Heterostructure-Promoted Oxygen Electrocatalysis Enables Rechargeable Zinc–Air Battery with Neutral Aqueous Electrolyte

Neutral aqueous zinc–air batteries (ZABs) are an emerging type of energy devices with substantially elongated lifetime and improved recyclability compared to conventional alkaline ZABs. However, their development is impeded by the lack of robust bifunctional catalyst at the air-electrode for the oxygen evolution reaction (OER) and the oxygen reduction reaction (ORR). Here, we report the controlled synthesis of NiFe₂O₄/FeNi₂S₄ heterostructured nanosheets (HNSs) that are highly efficient in catalyzing OER and ORR, therefore enabling neutral rechargeable ZABs. Associated with the formation of abundant oxide/sulfide interfaces over NiFe₂O₄/FeNi₂S₄ HNSs’ surfaces, the catalyst’s oxygen binding energy can be effectively tuned to enhance the OER and ORR activities, as revealed by the density functional theory calculations.

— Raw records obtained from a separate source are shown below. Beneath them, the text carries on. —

- Ga3GeNi4 (R3, rhombohedral): G0W0 from r2SCAN inelastic lifetime τ of 2 eV electrons in the G0W0 approximation 9.7 fs, G0W0 electron inelastic mean free path at 2 eV 5.9 nm, G0W0 electron inelastic mean free path at 5 eV 2.58 nm, quasihole lifetime at 2 eV from one-shot GW 9.0 fs, hole λ_inel (2 eV, G₀W₀) 0.7 nm
- PtRhSr4 (C2/c, monoclinic): r2SCAN, from the Fermi surface mean plasma frequency 2.27 eV
- B6Mo5 (Cmmm, orthorhombic): r2SCAN r2SCAN Fermi-surface spread of the superconducting gap Δk, including any spin-orbit correction 58 %, intrinsic London penetration depth from r²SCAN, with any correction for spin-orbit coupling 45 nm, coherence length ξ of the defect-free superconductor from r2SCAN, with any correction for spin-orbit interaction 52 nm, electron–phonon coupling constant times mean square phonon energy (r2SCAN, including any spin–orbit correction) 941 meV², Allen–Dynes logarithmic average frequency 26.4 meV
- AcHg2O (P4/nmm), (101) surface: r2SCAN γ_surf 0.6 J/m^2
- La3Pt4Zn4 (Immm, orthorhombic): r2SCAN enthalpy of formation -1.0 eV atom⁻¹
- Sc4In2O (I4/mmm): r2SCAN light transmittance τv of a layer of thickness 10 nm under daylight illumination 34 %, negative of the ratio of the real to the imaginary part of the permittivity at 633 nm 0.11, reflectance (633 nm) 52 %, reflectance difference between polarizations at 633 nm 1 points, mean interband contribution to Im ε between 800 and 2500 nm 32.4, spectrally averaged (700–1350 nm) volume-normalised absorption of a small nanosphere in water 5.2 μm² per μm³
- BaSr2Ti2O7 (I4/mmm): r2SCAN magnetization M 0.0 μB/atom
- MgZn2S3 (Cmc21): an independent-particle absorption spectrum (r2SCAN, shifted to HSE06's gap) calculated optical absorption edge minus bandgap 0.03 eV, Δn(589 nm) 0.019, refractive index at 589 nm 2.24
- chalcopyrite zinc silicon phosphide (I-42d, tetragonal): Meep, on r2SCAN with the gap of HSE06 wire-grid polarizer extinction ratio at 193 nm 24.8 dB, WGP transmittance at 193 nm 35 %
- Bi2IrO6 (P4_2/mnm, tetragonal): r2SCAN average volume per atom 14 A^3/atom
- Ca2Ni3O8 (C2/m), (31-1) surface, no spin: r2SCAN+U γ_surf 1.1 J/m^2
- MnFe2B4 (Immm): r2SCAN+rVV10 crystal density 6.32 g cm⁻³, E_compound − E_competing phases 30 meV atom⁻¹, cohesive energy Ec 5.78 eV atom⁻¹, density of states at the Fermi level 0.26 per eV per atom
- LiO4RbZn3 (Cm, monoclinic): at 0 K, r2SCAN largest component of the clamped Pockels tensor 4.23 pm/V, maximum clamped electro-optic figure of merit n³r/ε (ε along the field) 2.29 pm/V, largest n³r at constant strain 29.0 pm/V
- cubic scandium mononitride: strained cells' levels (r2SCAN, without spin-orbit coupling) deformation potential E_def of the valence band 3.1 eV
- Sc7In3 (Immm): PBEsol enthalpy of formation -0.4 eV atom⁻¹
- Ag2MgS4Si (I-42m, tetragonal): HSE06 HSE06 minimum same-k energy spacing from the lowest conduction band to the next near the conduction band minimum (up to 5 eV) 1.26 eV
- inverse spinel nickel gallate (Imma, orthorhombic), (121) surface plane: r2SCAN+U γ_surf 1.7 J/m^2
- GeInSe3 (P-31m, trigonal): QSGW with the vertex QP energy gap at the vertex-corrected QSGW level 1.87 eV, minimum direct band gap from QSGW with vertex corrections 2.16 eV
- Al2SSe2 (Imm2, orthorhombic), temperature: 300, mass of: S, mass: 79.0: Boltzmann equation in r2SCAN, with S's mass set to 79 coherence fraction κC/(κP + κC) at room temperature from r2SCAN BTE calculations with one element's mass modified 0.59 %, 4-phonon to total scattering rate ratio τ_4ph⁻¹/τ_tot⁻¹ for heat-carrying modes with one element's mass rescaled (phonon BTE, r2SCAN, 300 K) 14.9 %, phonon MFP at 50% κL accumulation at room temperature from the r2SCAN BTE with the atomic mass of one element modified 62.9 nm, r2SCAN phonon thermal conductivity in the a direction at room temperature from Boltzmann transport theory with one element's mass artificially altered 16.13 W/(m·K), b-axis lattice thermal conductivity at room temperature (BTE, r2SCAN) with the atomic mass of one element changed 8.72 W/(m·K), κph ∥ c (300 K, phonon BTE, DFT-r2SCAN, modified mass for one element) 7.36 W/(m·K)
- B2Nb2Re (P4/mbm, tetragonal): r2SCAN calculated VBM–CBM gap 0.0 eV
- B4Co4ThY (P4/mmm, tetragonal): r2SCAN+DMFT at 600 K with a fixed double counting resistivity change with the assumed scattering rate scaled by 0.1 89 %
- ordered Zr0.5Ti0.5N (P4/mmm, tetragonal): r2SCAN phonon-limited resistivity at room temperature along the most conductive direction (r2SCAN, with any spin-orbit correction) 22.09 μΩ-cm
- Sc2Si2O7 (P-1), (010) surface: r2SCAN γ_surf 0.9 J/m^2
- ordered Ga0.75Al0.25P (I-42m, tetragonal): HSE06 κL along a at room temperature (HSE06, BTE) 58.31 W/(m·K), lattice thermal conductivity along the b axis at room temperature from the Boltzmann transport equation with HSE06 58.31 W/(m·K), κL along c at room temperature (HSE06, phonon BTE) 58.79 W/(m·K), MFP below which phonons contribute 50% of κ_lat at room temperature (HSE06, BTE) 839.8 nm, isotropic average of κl at room temperature in the absence of isotopic disorder (HSE06 Boltzmann transport calculation) 60.16 W/(m·K), four-phonon scattering fraction for heat-carrying phonons at room temperature (BTE, HSE06) 7.3 %
- AgBr6Cs2Y (Fm-3m, cubic): HSE06 calculated Eg (direct) 4.90 eV, calculated SOC-corrected band gap 4.47 eV, crystal density 4.28 g cm⁻³, E_compound − E_competing phases 5 meV atom⁻¹
- KTa3S6 (P-62m): PBEsol magnetization M 0.0 μB/atom
- NaCaBe2(BO3)2F (Cc): at 0 K, r2SCAN largest component of the clamped Pockels tensor 1.14 pm/V, highest ratio of constant-strain n³r to relative permittivity along the field 0.60 pm/V, clamped n³r along the optimal direction 4.74 pm/V
- CsF6TiV (Imma, orthorhombic): r2SCAN+U lowest zone-centre optical mode frequency 25 cm^-1
- wurtzite MgS (P63mc): r2SCAN max. principal κL (300 K, BTE, r2SCAN) 42.24 W/(m·K)
- CNTi4 (P2_1/c, monoclinic): r2SCAN ρ(300 K) for 8 nm × 8 nm wire (r2SCAN, SOC-corrected where applicable) 44.9 μΩ-cm, r2SCAN Drude scattering time τ of electrons at room temperature, including any SOC correction 13.4 fs, ρph(77 K) from Ziman's resistivity formula 2.10 μΩ-cm, r²SCAN intraband plasma frequency with spin-orbit coupling correction, if any 3.50 eV, relative increase in electron-phonon resistivity with temperature at room temperature in r²SCAN (spin-orbit correction included, if any) 0.439 % per K, resistivity anisotropy ρ_max/ρ_min (r2SCAN, with any spin-orbit correction) 1.35
- defect chalcopyrite mercury indium selenide: derived from perturbation theory for the dielectric response (r2SCAN) largest principal refractive index 2.79, mean Born effective charge Z* of indium 2.86 e
- Hf (P6/mmm), (11-20) surface: r2SCAN γ_surf 2.1 J/m^2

Calculations on Si in place of one W atom 3.1 Å below the Si-terminated tetragonal WSi2(112) surface (Si moves off-site on relaxation) with rev-vdW-DF2 (remark: this method missed its lab check on pure metals; a host atom moved far off its site) yield a substitution energy of Si for W relative to bulk Si and bulk W of 2.86 eV and a segregation energy relative to the equivalent site 5.1 Å below the surface (negative if this site is favored) of -0.64 eV.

In 0.2 M phosphate buffer solution, the optimized NiFe₂O₄/FeNi₂S₄ HNSs present an excellent oxygen electrocatalytic activity and stability, with much lower OER and ORR overpotentials than single-component FeNi₂S₄ or NiFe₂O₄ and with negligible performance decay in accelerated durability testing. When used as an air-electrode, the NiFe₂O₄/FeNi₂S₄ HNSs can deliver a power density of 44.4 mW cm^–2 and a superior cycling stability (only 0.6% decay after 900 cycles at 0.5 mA cm^–2), making the resultant ZAB the most efficient and robust one with a neutral aqueous electrolyte reported to date. This work highlights the essential function of the heterostructure interface in oxygen electrocatalysis, opening a new avenue to advanced neutral metal–air batteries.